High-temperature mechanical properties and microstructure of 2.5D C/ C-SiC composites applied for the brake disc of high-speed train

This paper uses chemical vapor infiltration method to prepare 2.5D C/C-SiC composites, and conducts various tests to reveal its high-temperature mechanical properties and failure mechanism. The results show that the test temperature significantly affects the mechanical properties.
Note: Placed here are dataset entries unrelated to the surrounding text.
Estimates, from a fitted model

Table. ML-estimated Debye temperature [K].
Ca0.95Ba0.05S = 417
Na2SiSb = 238
LaNi2Ge1.9P0.1 = 306
GaSi2Mo5 = 517
Ge1.7Si0.3Mn (I4/mcm, tetragonal) = 415
BaCl4Ga12 = 235
LaO = 357
LaAl2Co2 (P4/nmm, tetragonal) = 361
Sr3Ta2S8 = 254
Mg6Zn5In0.9Ga0.1 = 311
Ba2Cu2Co(SeO)2 = 225
InAs0.41Sb0.59 = 220
Nb3Pb2 = 230
LaSn5Rh = 231
CdSiSb2 = 223
HoFe6Ir6 = 337
Ca5Ge6Pt6 = 256
Yb0.3Nd0.7 (Fm-3m, cubic) = 142
Au5ZnGe = 150
BaBe13 = 833
TiMoRu2 (Im-3m) = 386
Tl3Al = 93.2
TiNi2 = 440
Mn3Ge0.65Cu0.35N0.86 = 448
SrPd4Cd2 (I4/mmm, tetragonal) = 246
CaSi3Co = 467
LaGe4Pt9 = 217
Au5.024Si1.7528Al0.7512P0.472 = 164
Y2(CuRh)5 = 331
Zr4Cd2S = 254
Zr(TeO4)2 = 489
PdMnCuAl = 308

Values estimated by a neural network (not first-principles results).

With ML-r2SCAN+rVV10, we obtain for Sn₀.₇₉In₀.₁₃Si₀.₀₈O₁.₉₃₅ glass (remark: a learned potential made the glass) a volumetric mass density of 6.30 g/cm³.
With ML-r²SCAN, we obtain for Mn₂Ni₅Ir₉ (#221) an E_f of -0.06 eV atom⁻¹.
With ML-HSE, we obtain for amorphous Ge30Si6Sb4Se60 (remark: a learned potential made the glass) a predicted bandgap without tail states of 2.15 eV.
With ML-r²SCAN, we obtain for an amorphous SiO₂/HfO₂ gate stack with 75% Sn–25% Be oxide dipole layer (remark: a learned potential made the glass; this method failed a lab check; the HfO2 is largely crystalline) a ΔV_th of 0.003 V.
Calculations on a Cd-for-In substitution (Cd_In) in InGaS₃ (#36) (defect formation energy minimized over growth conditions) with ML-r2SCAN+rVV10 with HSE06 band edges (remark: further charges may be stable) yield a defect formation enthalpy with the Fermi energy at midgap of 0.43 eV.
With ML-r²SCAN, we obtain for La3PO3 (R-3) an E_f of -3.07 eV atom⁻¹.
With ML-r2SCAN+rVV10 with HSE06 band edges, we obtain for the SmRh(100)/ZnGa₂O₄(111) interface (remark: this method failed a lab check; 4f levels left out) an E_c − E_F at the interface of 0.16 eV.
Calculations on IrPd₂Co₈ (#12) with ML-r²SCAN yield an E_f of 0.04 eV atom⁻¹.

nickel cadmium carbide Ni₃CdC (Pm3̄m, no. 221), (111) surface plane / ML-r²SCAN / adsorption energy of H by r2SCAN: -0.79 eV
amorphous B88Ti12 oxide / ML-r²SCAN+rVV10 (remark: a learned potential made the glass) / Young's modulus: 37.3 GPa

# Approximate values from a learned model for possibly hypothetical materials

ML-r²SCAN predicts that Mo on ZnS(001) has an interfacial energy γ of 1.40 J m-2.
ML-r²SCAN with HSE06 band edges gives an As_S center in Li4P2S6 (lithium hexathiohypodiphosphate) in P-3m1, trigonal (Δμ at the growth limit of lowest defect ΔH_f) (remark: further charges may be stable) a midgap formation energy of 1.59 eV.
ML-r²SCAN predicts that Y3GaO6 in R-3, rhombohedral has a low-frequency dielectric constant of 12.9.
ML-HSE06 + spin-orbit coupling predicts that the In0.9375Ga0.0625As0.4375P0.5625/Al0.8125Ga0.1875As0.6875Sb0.3125 interface, pseudomorphic on InP(110) (remark: this method failed a lab check) has a conduction-band offset (Al0.8125Ga0.1875As0.6875Sb0.3125 minus In0.9375Ga0.0625As0.4375P0.5625) of 0.80 eV.
ML-r²SCAN+rVV10 gives LaTe(100) on top of BiOF(001) (remark: this method failed a lab check) a work of separation of 0.87 J m-2.
ML-HSE06 predicts that an O_i center in AgGaO2 (silver gallium oxide) in R-3m, rhombohedral (remark: further charges may be stable) has a (0/+) thermodynamic transition level above the valence band edge of 0.59 eV.
ML-r²SCAN+rVV10 gives P63/mmc SrAgP(10-10) on P-31m Ta2N(10-10), fit 4 (remark: this method failed a lab check) a work of separation of 2.04 J m-2.
ML-r²SCAN predicts that NpCuSi(210) in Pnma, orthorhombic has a work function φ of 3.51 eV.
ML-r²SCAN+rVV10 predicts that the B-terminated ReB2(0001)/Y(0001) interface (remark: this method failed a lab check) has a work of separation of 4.02 J m-2.
ML-r²SCAN+rVV10 predicts that R-3c Al2O3(01-12) on P4mm BaTiO3(100) (remark: this method failed a lab check) has a work of separation of 2.26 J m-2.
ML-r²SCAN+rVV10 with HSE06 band edges gives a Br_Se center in AgInP2Se6 in P-31c, trigonal (Δμ at the growth limit of lowest defect ΔH_f) (remark: further charges may be stable) a midgap formation energy of 1.10 eV.
ML-r²SCAN+rVV10 with HSE06 band edges gives the Ti-terminated PbTiO3(100)/W(110) interface an n-type Schottky barrier height of 0.41 eV.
Learned estimates of DFT results (not calculations)

With ML-r²SCAN shifted to the HSE06 gap, we obtain for Li5LaCl8 in Cmmm an Abbe's number of 48.4.
Calculations on triclinic LaGdTl2Se4O16 in No. 2 with ML-r²SCAN shifted to the HSE06 gap yield an Abbe's number of 39.7.
Calculations on orthorhombic Na3Gd(TiO3)3 in No. 40 with ML-r²SCAN shifted to the HSE06 gap yield an Abbe's number of 24.3.
Calculations on Rb2RhO4 in C2/m with ML-r²SCAN shifted to the HSE06 gap yield an Abbe's number of 6.02.
Calculations on orthorhombic BaLaBiSe4 in No. 74 with ML-r²SCAN shifted to the HSE06 gap with spin–orbit coupling yield an Abbe's number of 5.39.
Calculations on orthorhombic Cs3KRb2Cd3H12 in No. 63 with ML-r²SCAN shifted to the HSE06 gap yield an Abbe's number of 20.4.
Calculations on Cu2CoSiO5 in C2/m with ML-r²SCAN+U shifted to the HSE06 gap yield an Abbe's number of 16.9.
With ML-r²SCAN shifted to the HSE06 gap with spin–orbit coupling, we obtain for triclinic Tl2Se2O7 in No. 1 an Abbe's number of 24.5.
Calculations on triclinic C14H9LaN2O10 in No. 2 with ML-r²SCAN+rVV10 shifted to the HSE06 gap yield an Abbe's number of 18.4.
With ML-r²SCAN+U shifted to the HSE06 gap, we obtain for orthorhombic Sr6ZnFeO8 in No. 65 an Abbe's number of 25.8.
With ML-r²SCAN shifted to the HSE06 gap, we obtain for triclinic ZnPuF6 in No. 2 an Abbe's number of 56.7.
Calculations on Ba3Al2HfO8 in Imm2 with ML-r²SCAN shifted to the HSE06 gap yield an Abbe's number of 44.2.
Calculations on monoclinic C3H5TlN4O3S in No. 14 with ML-r²SCAN+rVV10 shifted to the HSE06 gap yield an Abbe's number of 34.3.
Calculations on monoclinic RbSnBr2F in No. 11 with ML-r²SCAN+rVV10 shifted to the HSE06 gap yield an Abbe's number of 14.3.
Calculations on tetragonal RbK3Te2 in No. 115 with ML-r²SCAN+rVV10 shifted to the HSE06 gap yield an Abbe's number of 10.0.
With ML-r²SCAN shifted to the HSE06 gap, we obtain for AcAlSeO6 in P312 an Abbe's number of 47.8.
{"compound": "Al7Pd18Rh6", "space_group": "P-3m1", "method": "ML-r2SCAN meta-GGA", "imaginary part of the interband dielectric function at 3 eV": 12}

compound  method  remark  hole barrier [eV]
Pd2Si(0001) contact to ZnCr2O4(100)  ML-r2SCAN+rVV10 with HSE06 band edges  this method failed a lab check  2.16
Fm-3m Co2MnSi(111) on C2/c SrAl4O7(110), fit 2  ML-r2SCAN+rVV10 with HSE06 band edges  this method failed a lab check  4.01
In(101) contact to PoO2(111)  ML-r2SCAN+rVV10 with HSE06 band edges  this method failed a lab check  2.63
Nb5Se4(100) contact to BiFeO3(11-20)  ML-r2SCAN+rVV10 with HSE06 band edges  this method failed a lab check  2.47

As the test temperature increased from room temperature to 800 degrees C, the tensile strength of the 2.5D C/C-SiC composite dropped from 127.67 +/- 20.87 MPa to 94.74 +/- 28.15 MPa, and the performance dropped by 25.79 %. The compressive strength dropped from 326.92 +/- 17.37 MPa to 192.31 +/- 29.15 MPa, resulting in a performance decrease of 41.18 %. The bending strength dropped from 355.74 +/- 40.80 MPa to 235.88 +/- 23.52 MPa, and the performance dropped by 33.69 %; the interlaminar shear strength dropped from 9.77 +/- 2.79 MPa to 7.80 +/- 3.26 MPa, and the performance dropped by 20.16 %. High-temperature oxidation will lead to interface degradation, destroy the composite matrix and carbon fiber structure, change the interface bonding strength, and ultimately lead to a decline in composite performance.